1998-08-28 09:54:22

by Patrik Hagglund

[permalink] [raw]
Subject: "fuzzy hashing" = skiplists in a different shape

I saw your "fuzzy hashing" implementation on Linux Weekly News
yesterday, and to me it looks much like randomized skip list. The
neigbour_next list is the first level pointer chain and hash_next is
the second level. But, there is a notable exception. Your code
contians 16 second-level lists, that is, 15 redundant ones.

> it will be as fast or cheaper _even_ in the common case than what we
> have now

? What is this common case. I can't see how your implementation would
be faster than a good implementation of a balanced search tree.

Regards,
Patrik H?gglund,
intrested in data structures and algorithms,
but not a kernel hacker (yet)


1998-08-28 21:53:31

by David S. Miller

[permalink] [raw]
Subject: Re: "fuzzy hashing" = skiplists in a different shape

Date: Fri, 28 Aug 1998 11:06:33 +0200
From: Patrik Hagglund <[email protected]>

? What is this common case. I can't see how your implementation would
be faster than a good implementation of a balanced search tree.

You said the answer, I don't have to balance anything, so
insert/delete don't cost so much like trees requiring balancing do.

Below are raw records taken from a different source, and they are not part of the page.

Computed values

[r2SCAN, with independent particles] Fe8Ir (I4/mmm, no. 139): film's extinction coefficient k at 248 nm = 2.56, film's refractive index n at 248 nm = 1.32
[r2SCAN] Sr3Ga2O6 (Pbcn), temperature: 300: lattice thermal conductivity in its best direction at 300 K by the Boltzmann equation in r2SCAN = 1.50 W/(m K), mean lattice thermal conductivity with one isotope of each element at 300 K by the Boltzmann equation in r2SCAN = 1.29 W/(m K), share of the heat-carrying phonons' scattering that is by four-phonon collisions at 300 K by the Boltzmann equation in r2SCAN = 18.1 %, free path beyond which half of the heat is carried at 300 K by the Boltzmann equation in r2SCAN = 8.5 nm, lattice thermal conductivity along a at 300 K by the Boltzmann equation in r2SCAN = 1.50 W/(m K), lattice thermal conductivity along b at 300 K by the Boltzmann equation in r2SCAN = 0.93 W/(m K)
[DD-r2SCANH with spin-orbit coupling] Nb2AsS10 (P21212, no. 18): calculated band gap = 2.3 eV
[r2SCAN] Fe3Rh (P4/mmm, no. 123): bulk modulus = 201 GPa
[r2SCAN] ordered Mg0.25Hg0.25Zn0.5Se (I-4, no. 82), temperature: 300: lattice thermal conductivity along c at 300 K by the Boltzmann equation in r2SCAN = 2.16 W/(m K)
[r2SCAN+rVV10] AuAlTe2 (I-42d, no. 122): bulk modulus = 59 GPa
[r2SCAN] Li6Y(BO3)3 (P21/c, no. 14), (010) surface plane: surface energy = 0.7 J/m2
[PBEsol] HfBe2 (P6/mmm, no. 191), (10-11) surface plane: work function = 4.0 eV
[r2SCAN] Ru3Rh7 (C2/m): bulk modulus = 298 GPa
[r2SCAN] WCrB2 (Amm2, no. 38): density = 11.21 g/cm³, energy above competing phases = 2 meV/atom, cohesive energy = 6.36 eV/atom, states at Fermi level = 0.52 per eV per atom
[HSEsol] HfSnO4 (P2/c, no. 13): formation energy = -2.7 eV/atom
[r2SCAN] triclinic CuWO4 (P-1): density = 7.74 g/cm³, energy above competing phases = 4 meV/atom, cohesive energy = 5.65 eV/atom; vs lab value: density = 7.5 g/cm³ (298 K)
[HSE06] CdSiP2 (I-42d): static dielectric constant = 11
[r2SCAN+U with the gap of HSE06, with independent particles] Fe2O(PO4) (C2/c, no. 15): film's extinction coefficient k at 248 nm = 0.51, film's refractive index n at 248 nm = 1.92
[r2SCAN] ZnAl2Se4 (I-4): net magnetic moment = 0.0 μB/atom
[r2SCAN] Aurivillius-phase BaBi2Ta2O9 (I4/mmm, no. 139): calculated least direct gap = 2.96 eV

Computed values

| crystal | space group | system | functional | remark | electronic density of states near the Fermi level (within about 0.4 eV) [states/eV per atom] |
|---|---|---|---|---|---|
| SnZrTe | P4/nmm | - | PBE | - | 0.283 |
| WNbS₄ | - | Va_Nb⁰ center in a sheet, 36 atoms per supercell | r²SCAN | doubtful | 0.473 |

Calculated properties

1. ZrO$_{2}$ in the antipolar Pbca structure, dual-substituted on the cation sublattice with 3.12% Ga and 3.12% Nb, fully relaxed, single Zr$_{30}$GaNbO$_{64}$ SQS: r2SCAN+rVV10 (remark: not checked against measurements) shortest edge of the pseudocubic cell 5.022 Å, middle edge of the pseudocubic cell 5.073 Å, longest edge of the pseudocubic cell 5.244 Å
2. bare Ru(0001) surface, reaction Ru(cymene)(chd) → C16H21Ru* + H* (by C-H scission; Ru(cymene)(chd) = (1,3-cyclohexadiene)(p-cymene)ruthenium) at a full inhibitor layer of aniline (bound by aniline → C6H6N* + ½ H2; 1.9 per nm²), 1.57 nm² surface unit cell: r2SCAN+rVV10 (remark: not checked against measurements) transition-state energy (relative to the separated reactants) -0.22 eV, activation barrier (from the adsorbed state) 0.98 eV, shift of the transition-state energy by the inhibitor (inhibited less uninhibited surface, each at its best site) 2.15 eV, reaction energy (from the separated reactants to the adsorbed products) -0.91 eV
3. the reaction HCN* → CH* + N* on Si-terminated IrSi(011) (axes b < a < c): optB88-vdW//rev-vdW-DF2 (remark: not checked against measurements) reaction energy (each species adsorbed separately) 1.43 eV
4. Si dangling bond with two Si and one O back bonds near the interface of Si(001) with a HfO$_{2}$/SiO$_{2}$ stack, depth 0.5 Å in the Si, lower (001) face against SiO$_{2}$, interface 4: HISS (remark: one site in one model; one charge is only metastable; the same calculation in HSE06 failed its lab check) transition level above valence band of Si (0/-1) 1.45 eV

DFT results

Sn2SSe2Te (Imm2)
functional: HSE06
remark: doubtful: it includes the strain energy of another functional's geometry
energy of formation: -0.3 eV/atom

La3IrPt2 (C2/m)
functional: PBEsol
density of states within about 0.4 eV of the Fermi level: 0.577 states/eV per atom
shear modulus (Hill average): 28.44 GPa
Young's modulus (Hill average): 77.70 GPa
Poisson's ratio (Hill average): 0.366
longitudinal speed of sound in a polycrystal: 3.506 km/s
transverse speed of sound in a polycrystal: 1.611 km/s

CdZnGeO4 (Cm), neutral Ge-site vacancy (6-fold site), 28-atom supercell, elemental reference states
functional: r2SCAN
defect formation energy: 10.4 eV

HfSeTe (P-3m1), two-dimensional (2D) nanosheet, 2 layers thick
functional: r²SCAN+rVV10
calculated smallest direct gap: 0.965 eV

Ta5W2VC8 (Cm), neutral C-site vacancy (next to 6 Ta), supercell of 48 atoms
functional: r2SCAN
mean outward shift of the defect site's first shell of neighbours: 0.060 Å
largest shift of a host atom: 0.107 Å

La12Ag2AuZn6Al3 (C2/m)
functional: HSE06
remark: doubtful: it includes the strain energy of another functional's geometry
energy of mixing from La4AgZn2Al and La4AuZn2Al in the C2/m structure: -1.157 meV/atom

WFe4Zn (F-43m), neutral Zn-site vacancy, supercell of 24 atoms
functional: r2SCAN
density of states within about 0.4 eV of the Fermi level: 0.606 states/eV per atom
spin polarisation near the Fermi level: 12.93 %
net spin moment of the cell: 29.7 μB
largest spin moment on one atom: 2.336 μB

Zn3Se2Te (I-4m2)
functional: MACE-MPA-0 (machine-learned potential)
shear modulus (Hill average): 22.45 GPa
Young's modulus (Hill average): 58.72 GPa
elastic constant C11: 87.16 GPa
elastic constant C12: 23.03 GPa
elastic constant C13: 42.37 GPa
elastic constant C33: 68.62 GPa

B2 VRu, Ti incorporated on the vanadium sublattice, 1 in every 16 substituted
functional: r2SCAN
lattice constant a: 2.991 Å
mean distance from the doped site to its 8 nearest neighbours: 2.597 Å
change in volume per atom: 0.473 %

HfS2Cl2, Te incorporated on the Cl sublattice in a sheet, 1 in every 12 substituted
functional: TASK
net spin moment of the cell: 1 μB
largest spin moment on one atom: 0.512 μB

Sr2AsBr (I41/amd)
functional: SOGGA
bulk modulus: 33 GPa

Mg3HfAu4(1 1 0) surface (P4/mmm), d_slab = 11.4 Å
functional: PBEsol
density of states within about 0.2 eV of the Fermi level: 0.532 states/eV per atom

First-principles data

Pd adatom on Pd(100); DFT (PBEsol); d_min(adatom–Pd) at the saddle point of the lowest-energy hopping path 2.48 Å; height above the topmost atom of the clean surface at the saddle point of the lowest-barrier hop 1.90 Å; q_Bader at the saddle point of the easiest hop 0.02 e; adatom spin moment magnitude (Hirshfeld) at the lowest-barrier hopping saddle point 0.00 μ_B
single Cu adatom on the Mo_0.75Pd_0.25 top layer of Mo(110); r2SCAN+rVV10 (remark: the added element's arrangement is assumed); minimum adatom–Pd distance in the ground-state adsorption geometry 2.46 Å; height above the topmost atom of the clean surface at the most stable adsorption site 1.69 Å; Bader charge q in the most favorable site -0.18 e; adatom local spin magnetic moment, magnitude, by Hirshfeld analysis at the energetically most favorable site 0.00 μ_B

{"formula": "cubic Y3ZnC", "sg": "Pm-3m", "xc": "r2SCAN-L", "average volume per atom [Å³/atom]": 23.0}
{"formula": "hexagonal MoAs2", "sg": "P6_3/mmc", "xc": "MACE-MPA-0 (machine-learned potential)", "remark": "doubtful: it relaxed to a cell whose proportions differ from the given one's by over 8%", "heat of formation [eV per atom]": -0.20}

I would suggest that people run through some examples, ie. take
/proc/{pid}/maps for some large process with many attachments, like
emacs or something, have a little test program setup the data
structures as if vma_insert was called in sequence for each vma, and
then pick arbitrary addresses and see what find_vma() does and how
quickly it finds the answer.

Or just print little ascii visualiziations from your test program and
try to figure out for yourself with the picture it outputs why it is
so impressive an algorithm and why it kicks the shit out of any tree
based solution for this class of problems.

Later,
David S. Miller
[email protected]